• Action item
Look through the entries below and count the lines with "about" in them; the reply is the number alone.

Stored data
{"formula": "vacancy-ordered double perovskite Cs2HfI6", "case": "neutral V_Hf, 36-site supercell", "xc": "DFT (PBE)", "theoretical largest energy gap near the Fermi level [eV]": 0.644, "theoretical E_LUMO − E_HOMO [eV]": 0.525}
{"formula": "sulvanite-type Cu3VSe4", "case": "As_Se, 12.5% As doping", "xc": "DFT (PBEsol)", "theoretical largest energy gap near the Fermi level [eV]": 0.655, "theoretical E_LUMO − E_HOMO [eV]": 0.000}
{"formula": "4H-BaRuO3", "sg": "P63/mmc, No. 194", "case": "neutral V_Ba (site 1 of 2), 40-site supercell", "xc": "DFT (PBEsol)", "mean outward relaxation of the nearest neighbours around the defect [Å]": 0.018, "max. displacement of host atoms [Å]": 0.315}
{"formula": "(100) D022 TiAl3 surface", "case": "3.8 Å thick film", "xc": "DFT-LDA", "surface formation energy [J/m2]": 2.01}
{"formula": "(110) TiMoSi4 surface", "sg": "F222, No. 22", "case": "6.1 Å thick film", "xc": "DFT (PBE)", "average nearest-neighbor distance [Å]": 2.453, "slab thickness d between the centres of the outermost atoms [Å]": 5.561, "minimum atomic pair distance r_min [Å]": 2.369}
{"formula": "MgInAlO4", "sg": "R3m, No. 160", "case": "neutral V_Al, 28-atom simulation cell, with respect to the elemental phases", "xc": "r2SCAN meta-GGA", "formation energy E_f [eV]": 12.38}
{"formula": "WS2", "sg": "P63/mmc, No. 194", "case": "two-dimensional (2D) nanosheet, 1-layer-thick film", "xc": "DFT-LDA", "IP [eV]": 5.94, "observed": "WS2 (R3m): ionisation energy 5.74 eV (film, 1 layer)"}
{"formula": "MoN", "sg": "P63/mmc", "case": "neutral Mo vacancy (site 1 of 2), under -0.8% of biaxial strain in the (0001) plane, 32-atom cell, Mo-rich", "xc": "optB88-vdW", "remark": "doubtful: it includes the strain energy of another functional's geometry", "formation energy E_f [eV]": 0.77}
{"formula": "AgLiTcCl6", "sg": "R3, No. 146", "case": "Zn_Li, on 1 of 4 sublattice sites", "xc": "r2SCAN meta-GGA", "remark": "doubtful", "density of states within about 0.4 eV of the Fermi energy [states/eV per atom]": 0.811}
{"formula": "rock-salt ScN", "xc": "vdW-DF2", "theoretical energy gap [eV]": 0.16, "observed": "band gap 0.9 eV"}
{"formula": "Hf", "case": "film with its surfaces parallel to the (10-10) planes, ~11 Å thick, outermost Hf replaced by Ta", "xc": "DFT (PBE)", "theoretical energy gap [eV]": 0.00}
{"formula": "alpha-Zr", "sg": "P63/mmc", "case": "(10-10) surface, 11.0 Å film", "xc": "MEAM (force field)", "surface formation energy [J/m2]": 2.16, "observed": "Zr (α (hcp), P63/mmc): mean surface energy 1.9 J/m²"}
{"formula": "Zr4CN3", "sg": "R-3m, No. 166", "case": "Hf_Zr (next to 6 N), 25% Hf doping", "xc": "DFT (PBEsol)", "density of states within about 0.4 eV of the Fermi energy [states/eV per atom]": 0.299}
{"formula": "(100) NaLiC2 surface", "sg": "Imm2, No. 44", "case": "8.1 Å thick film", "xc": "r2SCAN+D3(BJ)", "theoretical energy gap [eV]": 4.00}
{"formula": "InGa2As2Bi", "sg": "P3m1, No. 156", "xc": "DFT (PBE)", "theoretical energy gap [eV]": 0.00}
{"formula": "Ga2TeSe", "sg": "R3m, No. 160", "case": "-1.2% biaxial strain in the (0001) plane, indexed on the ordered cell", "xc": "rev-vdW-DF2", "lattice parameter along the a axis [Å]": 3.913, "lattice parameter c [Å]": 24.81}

• Completed exercise
2